The central focus of Urban95 is to encourage cities around the world to create spaces that are accessible to as many families as possible in response to the following question: if you could experience the city from the perspective of a three-year-old, what would you change?
In this regard, according to the international training program, the main lesson to be learned when creating baby- and child-friendly cities is to come up with designs that cater for wellbeing, equity, and care.
The idea is that cities should be healthy, starting with clean air and the elimination of hazards that prevent the creation of environments uncluttered with elements that could cause stress.
Additionally, it addresses the importance of understanding that caregivers are those who decide which places children visit and how long they spend there; it also emphasizes their need to feel comfortable and safe to foster positive relationships.

Putting the plan into action
“Care should be viewed as a collective responsibility and a central pillar of urban policy”.
These are the words of Zaida Muxí, a distinguished professor from the Faculty of Excellence in Architecture at Tecnológico de Monterrey’s School of Architecture, Art, and Design.
During her participation in the Cities that Care: from Policies to Details panel, Muxí pointed out that the transformation process of how a city is experienced is begun by observing the phenomena that occur within it.
Next comes planning, in which the current variables affecting the city are evaluated with a view to re-imagining the use of existing areas and taking advantage of what they already consist of to create new spaces.
“To improve the quality of life for children in cities, planning becomes especially exciting because elements that others would see as superfluous may represent a different and friendlier world for them”, Muxí noted.
Finally, there is the political action plan, which combines different strategies and specific initiatives for each project based on planning aimed at transforming a community’s social reality.
“Cities share the goal of building dignified environments for everyone”.- Nélida Escobedo.
The representatives of the ten cities that participated in the week-long stay at Tec’s Mexico City campus will now have follow-up and technical assistance to help them achieve their project goals when they go back to their native cities.

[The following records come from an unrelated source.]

Experimental results

| composition | melting point [K], measured |
|---|---|
| ZnKP3O9 | 1110 |
| Pt0.826Rh0.174 | 2120 |
| Al2O3 (R-3c, corundum structure) | 2320 |
| AlAg2 (cph) | 1000 |
| InP | 1340 |
| TiB (orthorhombic, incongruent, peritectic) | 2460 |
| ZnGeP2 (tetragonal) | 1300 |
| Co3Nd2(NO3)12(H2O)24 (congruent, tetracosahydrate) | 369 |
| TeBr4 | 661 |
| Cu9Gd2 (congruent) | 1200 |
| YB12 (Fm-3m, UB12 type) | 2470 |
| PbSe (Fm-3m, halite) | 1340 |
| H2 (solid, triple point, equilibrium ortho-para hydrogen) | 14 |
| Kr (solid, triple point, 549 mm Hg) | 116 |
| Ar (solid) | 83 |
| ZnGeAs2 (approximate) | 1150 |
| Na2SO4(H2O)10 (incongruent) | 306 |
| Al65Cu20Fe15 (icosahedral quasicrystal, dodecahedral polygrain of 30 um edge) | 1160 |
| MgO | 3120 |
| TlI (I) | 715 |
| Al63Cu24Fe13 (icosahedral quasicrystal) | 1140 |
| Ca2Al2SiO7 | 1870 |
| B (R-3m, β-rhombohedral) | 2350 |
| Na5Al3F14 (P4/mnc, chiolite, incongruent) | 1010 |
| YB4 (P4/mbm, UB4 type) | 2880 |
| Mo2C (hexagonal) | 2800 |
| Cd3As2 (I41cd, α, tetragonal) | 994 |
| U0.4Th0.6O2 | 3430 |
| B5H11 | 150 |
| MnSi2 (tetragonal) | 1420 |
| In (fct) | 430 |
| Ti2O3 (R-3c, corundum structure) | 2170 |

For Claudia Ledezma, program coordinator, the process has been as challenging as it has been meaningful:
“The limited stay was a major challenge in terms of coordination between organizations and academic teams, but it also brought enormous satisfaction to see how dialogue and collaboration between cities enriched the proposals and led to more robust solutions for early childhood”.
Finally, Nélida Escobedo underscored the commitment made to continue improving urban environments.
“Our goal is to provide any support needed to come up with proposals that will make it possible to put what was learned during the program into practice”, she concluded.